The economic rationale for a competition-oriented approach to replace a traditional trade barriers approach to trade negotiations is twofold.  First, it more directly focuses on the impact of policy measures on the efficient functioning of global markets.   Second, it includes under its purview a wider range of policy instruments that affect international competition.  All the economic arguments that have traditionally been made in support of trade liberalization per se would apply to negotiations aimed at removing barriers that impede international competition.  Such negotiations would further enhance the functioning of international markets.

Adam Smith, in The Wealth of Nations, was the first to articulate in a comprehensive way trade liberalization as a means of obtaining the economic benefits of market competition.  He treated open trade as a subset of his more general argument for free and open market competition.  Opening national markets to global competition as the principal objective of trade liberalization is solidly rooted in the history of economic thought.

Relevance of New Paradigm to Developing Countries

Developing countries might be inclined to question the relevance to them of many of these changes in the world economy, since an abundant supply of unskilled workers and a limited supply of capital restrict the prospects for automating production in their economies. Moreover, much of the economic development process involves the accumulation of enough capital to bring a country more fully into the industrial economy. This perspective, however, misses a fundamental point. The economic prosperity of developed as well as developing countries today are tied to world markets. What producers from any one country can sell in foreign markets is dictated by what producers from every other country are offering for sale.

Goods and services produced in developing countries for sale in world markets have to meet the requirements of the new paradigm. Products have to meet current consumer tastes, and production has to adjust rapidly to shifts in consumer tastes to avoid wasteful inventory build-up and loss of market share. There is a niche for cheap, low quality, undifferentiated products, but that is a heavily populated niche. Such products also contain little value-added and therefore will not sustain the increases in real income, which all countries seek.

In order to lift the living standard of their people, developing countries must seek to move to higher value production. That, in turn, means producing parts and components, business services and other inputs used in the global production of high quality goods and services.

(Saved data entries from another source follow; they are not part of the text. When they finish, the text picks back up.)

MgGa2 (space group Pbam), r2SCAN structure, axes c < a < b; LAK; product ρλ of resistivity and mean free path (constant mean free path, along a): 19.0 ×10⁻¹⁶ Ω m²; product ρλ of resistivity and mean free path (constant mean free path, along b): 32.0 ×10⁻¹⁶ Ω m²; product ρλ of resistivity and mean free path (constant mean free path, along c): 12.0 ×10⁻¹⁶ Ω m²; product ρλ of resistivity and mean free path (constant mean free path, from the conductivity's mean over directions): 18.0 ×10⁻¹⁶ Ω m²
MgPd5P (space group P4/mmm, tetragonal), r²SCAN geometry; PBEsol; product ρλ of resistivity and mean free path (constant mean free path, along a): 21.4 ×10⁻¹⁶ Ω m²; product ρλ of resistivity and mean free path (constant mean free path, along c): 13.9 ×10⁻¹⁶ Ω m²; product ρλ of resistivity and mean free path (constant mean free path, from the conductivity's mean over directions): 18.1 ×10⁻¹⁶ Ω m²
First-principles data

NdGdCu2O2S2 in P4mm; r²SCAN; net moment μ_net not counting the neodymium 4f electrons 0.00 μB per formula unit
CeNdN2 in R-3m; r²SCAN; net moment μ_net not counting the neodymium 4f electrons 0.00 μB per formula unit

Computed values

Sn7Ni3 in Im-3m, No. 229
functional: DFT (r2SCAN)
magnetic moment: 0.00 μB/atom

CrTiO8S in P1, No. 1
functional: r2SCAN+U
magnetic moment: 0.00 μB/atom

γ′-tetrairon mononitride in Pm-3m, No. 221
functional: DFT (r2SCAN)
magnetic moment: 2.18 μB/atom
experiment: saturation moment per atom 1.772 μB (powder, magnetization)

cristobalite-like boron orthophosphate
functional: DFT (r2SCAN)
magnetic moment: 0.00 μB/atom

Cd5Ag6Sr3 in Immm, No. 71
functional: DFT (r2SCAN)
magnetic moment: 0.00 μB/atom

Rh4GeAs3 in Pm, No. 6
functional: DFT (r2SCAN)
magnetic moment: 0.00 μB/atom

Ba2CuGa in R3m
functional: rev-vdW-DF2
magnetic moment: 0.00 μB/atom

Fe2Ba2As4O11 in I4/mcm, No. 140
functional: r2SCAN+U
magnetic moment: 0.00 μB/atom

Ca2Ba3Si2N6 in C2/c, No. 15
functional: hybrid DFT (HSE06)
magnetic moment: 0.00 μB/atom

InIr2B2 in I4/mmm, No. 139
functional: DFT (r2SCAN)
magnetic moment: 0.00 μB/atom

BiBa6P3 in P21/m, No. 11
functional: r2SCAN+rVV10
magnetic moment: 0.00 μB/atom

YPtBi (yttrium platinum bismuth) in F-43m, No. 216
functional: r2SCAN+rVV10
magnetic moment: 0.00 μB/atom

GaCo3Gd3 in Cmcm, No. 63
functional: DFT (r2SCAN)
magnetic moment: 2.70 μB/atom

Ag2Ca3Li5 in P4/mbm, No. 127
functional: DFT (r2SCAN)
magnetic moment: 0.00 μB/atom

VBa2Br6 in P21/c, No. 14
functional: r2SCAN+rVV10
remark: the magnetic order is undecided
magnetic moment: 0.00 μB/atom

Sn6CoY2 in Cmmm, No. 65
functional: DFT (r2SCAN)
magnetic moment: 0.00 μB/atom

In3Te2S2 in C2/m, No. 12
functional: r2SCAN+rVV10
magnetic moment: 0.00 μB/atom

Sc3ZrCu2 in P4/mmm
functional: DFT (r2SCAN)
remark: the magnetic order is undecided
magnetic moment: 0.00 μB/atom

InF3 (indium trifluoride) in R-3c, No. 167
functional: rev-vdW-DF2
magnetic moment: 0.00 μB/atom

grossular (Al2Ca3Si3O12)
functional: r2SCANh
magnetic moment: 0.00 μB/atom

Sr3(AsO4)2 in R-3m
functional: r2SCAN+rVV10
magnetic moment: 0.00 μB/atom

BiCa4Br5 in C2/m, No. 12
functional: hybrid DFT (HSE06)
magnetic moment: 0.00 μB/atom

Sr2Sc2Ge2O in I4/mmm
functional: DFT (r2SCAN)
magnetic moment: 0.00 μB/atom

Gd2S3-type scandium sesquioxide in Pnma, No. 62
functional: DFT (r2SCAN)
magnetic moment: 0.00 μB/atom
Sc5YN6 (space group P2/m, monoclinic) was studied in SevenNet-l3i5+D3(BJ) (machine-learned potential), where its lowest optical phonon at the zone centre (negative if imaginary) equals 158.4 cm⁻¹.

Within DFT-PBE, In2Al5As5Sb2 (space group R3m, rhombohedral) (+2% biaxial strain in the (0001) plane) is found to have a strain normal to the (0001) plane of -0.981 %.

Within PET-OMat-S (machine-learned potential), ordered Ta1.5Nb0.5O5 (space group Pm, monoclinic) (+1% uniaxial strain along [001]) is found to have a volume of 14.3 Å³/atom.

Within GFN1-xTB (tight binding), 2H-WSe2 (space group P6_3/mmc, hexagonal) (+2% uniaxial strain along [1-100]) is found to have a volume of 19.1 Å³/atom. When unstrained WSe2 (P63/mmc) is measured, the volume is 20.26 Å³/atom (diffraction).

DFT results

With PBEsol, we obtain for a neutral Al vacancy (next to 3 As and 1 P) in Ga3Al3P4As2 (Cm) (36-atom cell, from the pure elements) an E_form of 3.87 eV.

With PBEsol, we obtain for the (110) surface of SnSi3C2Ge2 (Fmm2) (4.9 Å film) a γ_surf of 0.67 J/m2.

With PBEsol, we obtain for the (11-20) surface of U2PN2 (P-3m1) (7.5 Å film) (remark: doubtful) a largest atomic spin magnetic moment of 0.976 μB.

With BEEF-vdW, we obtain for Bi substituting for Te in Cd2Zn2Se3Te (C2) (1 in 4) (remark: doubtful) a total spin magnetic moment of the cell of 0.333 μB and a largest atomic spin magnetic moment of 0.093 μB.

Many developing countries have a large pool of educated and skilled workers who are well qualified to produce world-class professional services. However, they will not be able to do so unless they are given access to world quality support services, in particular, a modern telecommunication and transportation system. Analysts at the World Bank and the Asian Development Bank have identified the lack of adequate infrastructure investment as the major obstacle to sustained growth in many high growth developing country economies.

In summary, if developing countries want to take advantage of the opportunities created by the new economic revolution they must seek to reform their domestic regulations.  What they do to open up competition and improve economic efficiency by removing regulatory and other obstacles to the production of efficient goods and services will increasingly determine their economic growth and prosperity.